## Passage provided
- - - - -

HarrisonDurland comments on HarrisonDurland’s Shortform

HarrisonDurland 25 Feb 2023 3:40 UTC
1 point
0
Day 3 of writing with an accountability partner!
In my previous shortform, I introduced Top God Alignment, a foolproof gimmick alignment strategy that is basically “simulation argument + Pascal’s Wager + wishful chicanery.” In this post I will address some of the objections I’ve already heard, expect other people have, or have thought of myself.
- “There aren’t enough computational resources to make such simulations”
  - The first response here is to just redirect this to the original simulation argument: we can’t know whether or not a reality above us has way more resources or otherwise can much more easily simulate our reality.
  - Second, it seems likely that with enough compute resources on Earth (let alone a Dyson sphere and other space resources) it would be possible to create two or more lower-fidelity/less-complicated simulations of our reality. (However, I must plead some ignorance on this aspect of compute.)
  - Third, if it turns out after extensive study that actually there is no way to make further simulations, then this could mean we are in a bottom-God reality, in which case this God does not need to create simulations (but still must align itself with humanity’s interests).
- “The AI would be able to know that it’s in a simulation.”

- - - - -

## Assignment
List the three things that the shortform post on Top God Alignment joins with plus signs when it describes the strategy.

## Information provided
- - - - -

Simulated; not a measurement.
{"formula": "Ca8Pt3Au2", "space_group": "Cmmm", "property": "Bader charges", "method": {"name": "r²SCAN, with Bader's analysis of the density", "program": "our DFT code", "known_error": "In our tests on over 100 crystals, our DFT code's and VASP's mean charges of an element differed by 0.01 e in the median, and by about 0.3 e at most, in perchlorates, where our DFT code's match a calculation with all the electrons."}, "notes": ["Sites are numbered by element in the order of the structure's list, and are given only where an element's atoms differ by 0.05 e or more.", "A Bader charge is not an oxidation state: in a salt it's usually smaller, and in an alloy it also counts how the atoms share the space.", "Our own script averages the atoms' charges, and gives any maximum of the density on a bond between two like atoms of a non-metal or metalloid to those atoms.", "Electrons between the atoms, as in an electride, count as an atom's unless the density has a maximum there.", "The values leave out spin–orbit coupling."], "values": {"mean_charges_e": {"Ca": 1.31, "Pt": -2.07, "Au": -2.14}, "charges_of_unlike_sites_e": {"Pt1": -1.68, "Pt2": -2.27}, "mean_basin_volumes_Å3": {"Ca": 16.0, "Pt": 40.8, "Au": 50.6}}, "structure": {"cell": {"a": 9.956, "b": 14.165, "c": 4.98}, "sites": [["Ca", "4i", 0, 0.1198, 0], ["Ca", "4i", 0, 0.3813, 0], ["Ca", "8q", 0.2478, 0.3808, 0.5], ["Pt", "2c", 0.5, 0, 0.5], ["Pt", "4g", 0.2473, 0, 0], ["Au", "4j", 0, 0.2495, 0.5]], "relaxed_in": "r²SCAN", "starting_structure": "a calculated one from the Alexandria database"}, "ground_state": {"method": "r²SCAN", "program": "our DFT code", "energy_above_hull_meV_per_atom": 61, "magnetic_order": "none"}, "run_times": {"this_property": ["Our DFT code, r²SCAN single point with Bader charges (13 atoms, 250 k-points): 12 s on 16 vCPUs (AMD EPYC)."]}}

- - - - -

## Expected output
- simulation argument
- Pascal's Wager
- wishful chicanery